Inland Desalination

While much of the discussion of “new water” in the western United States involves desalination of seawater, there’s an experiment getting underway outside Albuquerque that is part of a new approach to the problem: desalination of brackish groundwater. My colleague Rosalie Rayburn has a story in the Albuquerque Journal on the latest testing going on here, out in Sandoval County on the northwest edge of the Albuquerque metro area:

The water is in a briny aquifer more than 3,500 feet below the Rio Puerco basin. A county drilling project discovered the aquifer in 2007. Testing last year indicated it is big enough to support a community of 300,000 people for 100 years. The water contains dissolved solids that must be removed before it is suitable for domestic use.
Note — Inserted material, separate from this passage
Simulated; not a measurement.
{"formula": "CsPbBrCl2", "space_group": "P4/mbm", "property": "band gap", "method": {"name": "HSE06, without phonons or spin–orbit coupling, but for the values that name the coupling", "program": "dft", "known_error": "In our tests on 56 compounds of Tl, Pb or Bi, HSE06 without spin–orbit coupling missed the measured gap by 0.5 eV on average, and was usually too wide."}, "notes": ["The change that spin–orbit coupling makes to the gap is from HSE06 made self-consistent with it.", "If this is a halide perovskite, its gap with the coupling is far too narrow: in our tests by 0.5 eV with germanium, and in static cubic cells by 1.1 to 2.1 with tin and 1.5 with lead."], "structure": {"cell": {"a": 7.732, "c": 5.985}, "sites": [["Cs", "2c", 0, 0.5, 0.5], ["Pb", "2a", 0, 0, 0], ["Br", "2b", 0, 0, 0.5], ["Cl", "4g", 0.178, 0.678, 0]], "relaxed_in": "r²SCAN+rVV10", "starting_structure": "a calculated one, made by putting other elements into a structure from the Materials Project or the Crystallography Open Database and relaxing it with the learned potential PET-OMat"}, "values": {"band_gap_eV": 2.61, "gap_type": "direct", "valence_top_at": "Z", "conduction_bottom_at": "Z", "least_direct_gap_eV": 2.61, "band_gap_with_spin_orbit_eV": 1.71, "least_direct_gap_with_spin_orbit_eV": 1.71}, "measured": ["Measured on CsPbBrCl2 (alloy, Pnma): band gap 2.88 eV."], "ground_state": {"method": "r²SCAN+rVV10", "program": "dft", "energy_above_hull_meV_per_atom": 11, "band_gap_eV": 2.27, "band_gap_with_spin_orbit_eV": 1.38, "magnetic_order": "none"}, "run_times": {"this_property": ["HSE06 single point with band energies, 2 runs (10 atoms): 9 s (36 k-points, bands at 2 k-points) and 9 s (3×3×3 k-mesh, bands at 1 k-point) on 16 vCPUs.", "HSE06+SOC single point with band energies (10 atoms, 3×3×3 k-mesh, bands at 1 k-point): 71 s on 16 vCPUs (Intel Xeon).", "Together these used 24 vCPU-minutes."]}}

The technology is largely the same as used for seawater desal, generally reverse osmosis. But the difference in water sources raises a couple of problems that make inland desal quite different from ocean desal.

First, the ocean is, for all practical purposes, a sustainable water source. There are other sustainability issues, involving energy use, but you’re essentially never going to run out of ocean water. Inland desal depends on reservoirs of ancient water that will be mined if this process goes forward in a big way. So, like any groundwater mining, it’s not sustainable in the long term.

Second, you’ve got an enormous waste disposal problem. Roughly speaking, for every three gallons or so of clean water you get the residual brines concentrated in a fourth gallon. You’ve got to get rid of that somehow.

And of course the whole process – ocean or inland – is quite energy intensive.

For more, see what El Paso, Texas is doing.

2 Comments

  1. I read the El Paso information. Why should the people in El Paso believe that dumping somewhere between 250,000 and 2,500,000 million gallons of salty water into a hole in the ground every day is a good idea?